→ WORK INSTRUCTIONS
Return the data exactly, but only from the line containing "NaCl-type indium arsenide" through its last line.

Stored data
BiSbSe3, 2D sheet / HSE / electron affinity 4.92 eV
BiP3 (bismuth phosphide) (R-3m), at 2 gigapascals / GGA-PBE / DOS near E_F (about ±0.2 eV) 0.288 states/eV per atom
NaCl-type indium arsenide / PBE+D3(BJ) (remark: without LO-TO splitting) / highest Γ-point phonon frequency 123 cm^-1; vs lab value: InAs (F-43m): highest zone-centre phonon 216.3 cm⁻¹ (Raman line scan)
Ti-Ta-Al compound TiTaAl6 (P4/mmm), (001) plane strained biaxially by +0.5% / GGA-PBE / volume 16.1 Å^3/atom
NbSSe (R3m), +1.6% (0001) biaxial strain, out-of-plane dimension fixed / PBE+D3(BJ) / calculated bandgap energy 0.00 eV
Nb-Mn-Co compound Nb2MnCo3 (P6_3/mmc) / PET-OMat-S (machine-learned potential) / min. optical phonon freq. at Γ (imag. as negative) 83.41 cm^-1
BaPbZr2O6 (barium lead zirconium oxide) (I4mm) / HSE / calculated minimum direct energy gap 4.952 eV
Fe-Co-Ni compound FeCoNi (P3m1) / MEAM (force field) / volume 11.3 Å^3/atom
Ag2PbGeSe4 (I-4), +2% uniaxial strain along [110] / MACE-MPA-0 (machine-learned potential) / volume 29.9 Å^3/atom
titanium dioxide (P6_222) / r²SCAN (remark: doubtful) / direction-averaged hole mass m_h (harmonic mean) 1.701 m0; vs lab value: TiO2 (anatase, I41/amd): hole mass 0.8 m_e (298 K)
CuSe (Cmcm) / MACE-MPA-0 (machine-learned potential) / volume 20.3 Å^3/atom; vs lab value: CuSe (P63/mmc): volume 19.31 Å³/atom (diffraction)
Hf3Ti2CrN6 (hafnium titanium chromium nitride) (Pm) / DFT-LDA (remark: doubtful: it includes the strain energy of another functional's geometry) / heat of formation -1.85 eV/atom
Na2PdC2 (P-3m1), +1% biaxial strain in the (0001) plane / HSE06@PBE / calculated bandgap energy 1.62 eV; vs lab value: unstrained Na2PdC2 (P-3m1): smallest direct gap 2.09 eV (powder, diffuse reflectance)
β-molybdenum digermanide (I4/mmm), (001) plane strained biaxially by -0.5% / GGA-PBEsol (remark: without LO-TO splitting) / highest Γ-point phonon frequency 264 cm^-1
TiGeSiO6 (P2), -3% biaxial strain in the (001) plane / HSE / calculated bandgap energy 6.11 eV
ordered W0.5Mo0.5Se2 (P-6m2), (0001) plane strained biaxially by +1.6% / PBE0@PBE / calculated minimum direct energy gap 2.466 eV; vs lab value: unstrained W0.5Mo0.5Se2 (alloy, P63/mmc): smallest direct gap 1.56 eV (optical absorption at room temperature)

→ TASK SOLUTION
NaCl-type indium arsenide / PBE+D3(BJ) (remark: without LO-TO splitting) / highest Γ-point phonon frequency 123 cm^-1; vs lab value: InAs (F-43m): highest zone-centre phonon 216.3 cm⁻¹ (Raman line scan)
Ti-Ta-Al compound TiTaAl6 (P4/mmm), (001) plane strained biaxially by +0.5% / GGA-PBE / volume 16.1 Å^3/atom
NbSSe (R3m), +1.6% (0001) biaxial strain, out-of-plane dimension fixed / PBE+D3(BJ) / calculated bandgap energy 0.00 eV
Nb-Mn-Co compound Nb2MnCo3 (P6_3/mmc) / PET-OMat-S (machine-learned potential) / min. optical phonon freq. at Γ (imag. as negative) 83.41 cm^-1
BaPbZr2O6 (barium lead zirconium oxide) (I4mm) / HSE / calculated minimum direct energy gap 4.952 eV
Fe-Co-Ni compound FeCoNi (P3m1) / MEAM (force field) / volume 11.3 Å^3/atom
Ag2PbGeSe4 (I-4), +2% uniaxial strain along [110] / MACE-MPA-0 (machine-learned potential) / volume 29.9 Å^3/atom
titanium dioxide (P6_222) / r²SCAN (remark: doubtful) / direction-averaged hole mass m_h (harmonic mean) 1.701 m0; vs lab value: TiO2 (anatase, I41/amd): hole mass 0.8 m_e (298 K)
CuSe (Cmcm) / MACE-MPA-0 (machine-learned potential) / volume 20.3 Å^3/atom; vs lab value: CuSe (P63/mmc): volume 19.31 Å³/atom (diffraction)
Hf3Ti2CrN6 (hafnium titanium chromium nitride) (Pm) / DFT-LDA (remark: doubtful: it includes the strain energy of another functional's geometry) / heat of formation -1.85 eV/atom
Na2PdC2 (P-3m1), +1% biaxial strain in the (0001) plane / HSE06@PBE / calculated bandgap energy 1.62 eV; vs lab value: unstrained Na2PdC2 (P-3m1): smallest direct gap 2.09 eV (powder, diffuse reflectance)
β-molybdenum digermanide (I4/mmm), (001) plane strained biaxially by -0.5% / GGA-PBEsol (remark: without LO-TO splitting) / highest Γ-point phonon frequency 264 cm^-1
TiGeSiO6 (P2), -3% biaxial strain in the (001) plane / HSE / calculated bandgap energy 6.11 eV
ordered W0.5Mo0.5Se2 (P-6m2), (0001) plane strained biaxially by +1.6% / PBE0@PBE / calculated minimum direct energy gap 2.466 eV; vs lab value: unstrained W0.5Mo0.5Se2 (alloy, P63/mmc): smallest direct gap 1.56 eV (optical absorption at room temperature)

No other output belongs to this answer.